(Excerpt to read)
Steve loved his chosen hometown, Cordova, and gave back to the community in many ways. He was a member of the United Fishermen of Alaska, the Sierra Club, the Audubon Society, the Wilderness Society, American Farmland Trust and the Nature Conservancy. He was a founding member of the Prince William Soundkeeper and the Cordova Kitchen Project. At the time of his death, he was a board member of Cordova District Fishermen United, Prince William Sound Aquaculture Corp. and Prince William Sound Science Center and served on the local Fish and Game Advisory Board.

Although Steve never had children of his own, he was like a father to his nephew, Brendon Welch, who had commercial fished with him in recent years. He was Grampa Steve to little Hana Marie Kohler and celebrated her first birthday with her just two days before his passing.

Steve was preceded in death by his parents and siblings Annette and Mark.

He is survived by his sister, Joan Murray, and her daughters, Cassandra Farlik, Amanda Butler and Irena Farlik. Steve also leaves behind many close friends who were his extended family. Smitty stories will be told around dinner tables and campfires for many years to come.

As he wished, Steve was cremated and his ashes will be scattered in his favorite places next summer.

There will be a remembrance celebration for Steve in early February in Cordova. Condolences may be sent in care of John Bocci, P.O. Box 1312, Cordova, AK 99574.

(The task)
Use the obituary for Steve to answer these questions.
(a) Which two organizations did Steve help start as a founding member?
(b) Whose first birthday did he celebrate two days before his passing?
(c) In what month and town will the remembrance celebration be held?

(Data extract)

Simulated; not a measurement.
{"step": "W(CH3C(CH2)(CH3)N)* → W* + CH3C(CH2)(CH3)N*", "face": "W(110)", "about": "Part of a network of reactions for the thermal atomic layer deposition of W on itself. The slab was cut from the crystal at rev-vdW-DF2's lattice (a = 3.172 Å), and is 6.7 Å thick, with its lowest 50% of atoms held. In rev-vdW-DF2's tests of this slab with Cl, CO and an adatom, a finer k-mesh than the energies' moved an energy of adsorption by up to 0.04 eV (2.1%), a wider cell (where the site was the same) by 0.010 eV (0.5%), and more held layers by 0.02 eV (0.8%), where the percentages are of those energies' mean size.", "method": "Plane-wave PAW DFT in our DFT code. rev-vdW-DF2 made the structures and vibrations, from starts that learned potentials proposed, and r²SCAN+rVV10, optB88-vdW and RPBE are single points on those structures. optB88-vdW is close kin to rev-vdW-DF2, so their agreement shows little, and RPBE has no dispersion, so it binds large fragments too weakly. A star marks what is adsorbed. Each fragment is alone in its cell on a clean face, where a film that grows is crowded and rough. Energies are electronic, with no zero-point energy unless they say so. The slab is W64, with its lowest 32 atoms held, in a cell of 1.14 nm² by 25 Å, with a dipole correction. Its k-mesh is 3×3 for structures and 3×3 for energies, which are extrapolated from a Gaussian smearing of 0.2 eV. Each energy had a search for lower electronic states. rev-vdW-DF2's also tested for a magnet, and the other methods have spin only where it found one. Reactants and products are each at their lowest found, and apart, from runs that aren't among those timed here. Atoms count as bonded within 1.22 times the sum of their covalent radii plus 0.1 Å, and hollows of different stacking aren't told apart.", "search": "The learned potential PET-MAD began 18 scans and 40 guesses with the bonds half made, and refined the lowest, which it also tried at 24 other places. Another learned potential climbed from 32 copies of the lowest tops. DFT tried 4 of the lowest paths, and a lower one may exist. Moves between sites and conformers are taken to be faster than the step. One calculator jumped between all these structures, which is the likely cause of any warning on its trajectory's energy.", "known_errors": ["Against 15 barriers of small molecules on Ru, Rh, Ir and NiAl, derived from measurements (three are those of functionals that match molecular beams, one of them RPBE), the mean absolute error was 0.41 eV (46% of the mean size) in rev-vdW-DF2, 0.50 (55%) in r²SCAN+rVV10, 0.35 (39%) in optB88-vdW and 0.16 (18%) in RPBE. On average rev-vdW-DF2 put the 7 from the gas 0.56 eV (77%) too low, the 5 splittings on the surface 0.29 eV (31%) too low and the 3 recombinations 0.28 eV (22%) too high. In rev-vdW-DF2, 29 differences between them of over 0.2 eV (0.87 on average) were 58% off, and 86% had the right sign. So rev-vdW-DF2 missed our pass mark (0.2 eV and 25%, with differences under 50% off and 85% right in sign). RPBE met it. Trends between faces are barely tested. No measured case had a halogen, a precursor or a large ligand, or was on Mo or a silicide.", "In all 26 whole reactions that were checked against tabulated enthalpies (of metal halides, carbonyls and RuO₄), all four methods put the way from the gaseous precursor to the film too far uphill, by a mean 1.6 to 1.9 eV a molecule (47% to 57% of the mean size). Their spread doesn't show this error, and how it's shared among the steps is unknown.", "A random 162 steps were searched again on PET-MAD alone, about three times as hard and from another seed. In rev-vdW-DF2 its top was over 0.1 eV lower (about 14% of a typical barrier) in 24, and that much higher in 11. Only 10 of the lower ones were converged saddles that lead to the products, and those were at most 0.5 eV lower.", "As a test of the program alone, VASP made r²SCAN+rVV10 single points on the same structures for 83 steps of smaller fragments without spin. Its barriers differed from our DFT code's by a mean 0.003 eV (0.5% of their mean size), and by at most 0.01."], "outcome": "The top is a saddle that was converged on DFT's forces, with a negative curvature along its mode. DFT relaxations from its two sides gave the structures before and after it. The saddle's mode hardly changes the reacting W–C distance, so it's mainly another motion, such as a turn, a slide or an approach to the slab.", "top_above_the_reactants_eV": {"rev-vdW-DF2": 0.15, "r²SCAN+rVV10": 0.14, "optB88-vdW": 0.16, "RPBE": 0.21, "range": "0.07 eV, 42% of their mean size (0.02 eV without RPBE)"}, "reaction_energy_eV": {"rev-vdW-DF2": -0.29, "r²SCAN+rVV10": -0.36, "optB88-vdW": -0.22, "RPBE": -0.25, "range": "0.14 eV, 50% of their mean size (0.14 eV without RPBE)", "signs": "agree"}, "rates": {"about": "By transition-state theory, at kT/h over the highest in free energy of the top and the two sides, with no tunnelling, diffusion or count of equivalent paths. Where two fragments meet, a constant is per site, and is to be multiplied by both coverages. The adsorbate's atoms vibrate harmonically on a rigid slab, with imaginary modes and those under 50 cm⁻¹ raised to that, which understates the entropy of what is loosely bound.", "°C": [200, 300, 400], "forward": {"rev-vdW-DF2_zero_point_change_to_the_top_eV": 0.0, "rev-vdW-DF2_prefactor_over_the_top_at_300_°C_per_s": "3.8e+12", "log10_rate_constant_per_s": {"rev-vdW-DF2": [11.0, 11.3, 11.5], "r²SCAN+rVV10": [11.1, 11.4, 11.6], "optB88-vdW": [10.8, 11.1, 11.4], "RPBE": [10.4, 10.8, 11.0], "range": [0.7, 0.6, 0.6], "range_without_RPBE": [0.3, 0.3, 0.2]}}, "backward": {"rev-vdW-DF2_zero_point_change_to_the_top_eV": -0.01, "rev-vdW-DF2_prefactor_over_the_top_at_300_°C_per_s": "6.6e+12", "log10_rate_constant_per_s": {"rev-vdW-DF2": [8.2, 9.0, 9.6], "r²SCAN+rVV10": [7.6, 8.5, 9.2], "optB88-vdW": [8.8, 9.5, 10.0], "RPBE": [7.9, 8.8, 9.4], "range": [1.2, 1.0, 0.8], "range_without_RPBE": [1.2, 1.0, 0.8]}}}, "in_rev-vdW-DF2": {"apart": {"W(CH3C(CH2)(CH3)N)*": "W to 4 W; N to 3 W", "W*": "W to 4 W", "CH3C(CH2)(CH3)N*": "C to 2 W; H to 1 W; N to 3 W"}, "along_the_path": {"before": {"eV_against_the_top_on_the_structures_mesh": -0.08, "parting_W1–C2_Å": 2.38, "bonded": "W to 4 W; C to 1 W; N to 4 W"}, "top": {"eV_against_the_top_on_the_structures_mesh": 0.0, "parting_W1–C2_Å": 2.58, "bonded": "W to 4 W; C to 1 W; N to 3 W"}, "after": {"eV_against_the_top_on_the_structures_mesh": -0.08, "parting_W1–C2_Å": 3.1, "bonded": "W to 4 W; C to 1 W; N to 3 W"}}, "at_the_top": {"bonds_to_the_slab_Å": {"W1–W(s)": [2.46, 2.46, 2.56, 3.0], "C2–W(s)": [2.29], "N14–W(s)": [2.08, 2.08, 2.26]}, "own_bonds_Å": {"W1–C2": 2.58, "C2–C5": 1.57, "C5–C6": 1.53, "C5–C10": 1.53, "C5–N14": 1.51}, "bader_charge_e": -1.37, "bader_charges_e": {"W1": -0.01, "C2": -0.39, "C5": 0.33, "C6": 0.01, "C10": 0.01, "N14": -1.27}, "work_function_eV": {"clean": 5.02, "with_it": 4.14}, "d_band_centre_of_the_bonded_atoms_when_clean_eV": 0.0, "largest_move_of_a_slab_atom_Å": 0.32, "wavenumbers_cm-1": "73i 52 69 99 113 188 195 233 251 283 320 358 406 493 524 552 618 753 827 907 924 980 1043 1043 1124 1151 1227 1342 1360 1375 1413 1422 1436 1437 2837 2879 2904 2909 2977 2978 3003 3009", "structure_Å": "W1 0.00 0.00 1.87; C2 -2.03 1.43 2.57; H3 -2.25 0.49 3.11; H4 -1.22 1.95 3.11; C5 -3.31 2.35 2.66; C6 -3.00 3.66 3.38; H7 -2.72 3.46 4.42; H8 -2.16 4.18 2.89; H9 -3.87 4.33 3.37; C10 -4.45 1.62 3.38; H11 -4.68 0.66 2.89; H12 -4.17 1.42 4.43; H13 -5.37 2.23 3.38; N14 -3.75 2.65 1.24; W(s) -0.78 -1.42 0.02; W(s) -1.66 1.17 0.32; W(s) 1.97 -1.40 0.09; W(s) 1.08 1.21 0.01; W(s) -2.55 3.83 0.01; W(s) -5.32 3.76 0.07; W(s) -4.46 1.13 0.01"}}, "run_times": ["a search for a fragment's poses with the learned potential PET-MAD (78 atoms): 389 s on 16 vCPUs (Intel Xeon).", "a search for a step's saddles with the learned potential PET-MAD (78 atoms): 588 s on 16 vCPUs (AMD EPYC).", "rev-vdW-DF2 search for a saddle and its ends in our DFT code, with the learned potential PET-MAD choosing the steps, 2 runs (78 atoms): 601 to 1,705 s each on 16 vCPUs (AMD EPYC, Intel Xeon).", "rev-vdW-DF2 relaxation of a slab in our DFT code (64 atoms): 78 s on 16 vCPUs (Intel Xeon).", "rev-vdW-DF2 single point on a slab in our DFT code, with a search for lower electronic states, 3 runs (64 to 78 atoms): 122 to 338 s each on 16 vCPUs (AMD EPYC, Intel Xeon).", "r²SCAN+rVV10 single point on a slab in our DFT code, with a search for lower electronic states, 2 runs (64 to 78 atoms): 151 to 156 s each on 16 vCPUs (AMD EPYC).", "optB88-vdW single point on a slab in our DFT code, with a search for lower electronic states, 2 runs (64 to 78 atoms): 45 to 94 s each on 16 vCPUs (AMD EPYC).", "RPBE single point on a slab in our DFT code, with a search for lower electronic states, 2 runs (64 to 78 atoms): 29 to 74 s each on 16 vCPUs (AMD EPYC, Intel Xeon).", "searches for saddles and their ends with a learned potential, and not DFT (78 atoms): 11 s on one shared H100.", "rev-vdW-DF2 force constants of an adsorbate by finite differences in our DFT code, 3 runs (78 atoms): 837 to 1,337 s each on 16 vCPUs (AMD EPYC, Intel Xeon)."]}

(Task result)
(a) He was a founding member of the Prince William Soundkeeper and the Cordova Kitchen Project.
(b) He celebrated the first birthday of Hana Marie Kohler.
(c) The remembrance celebration will be held in early February in Cordova.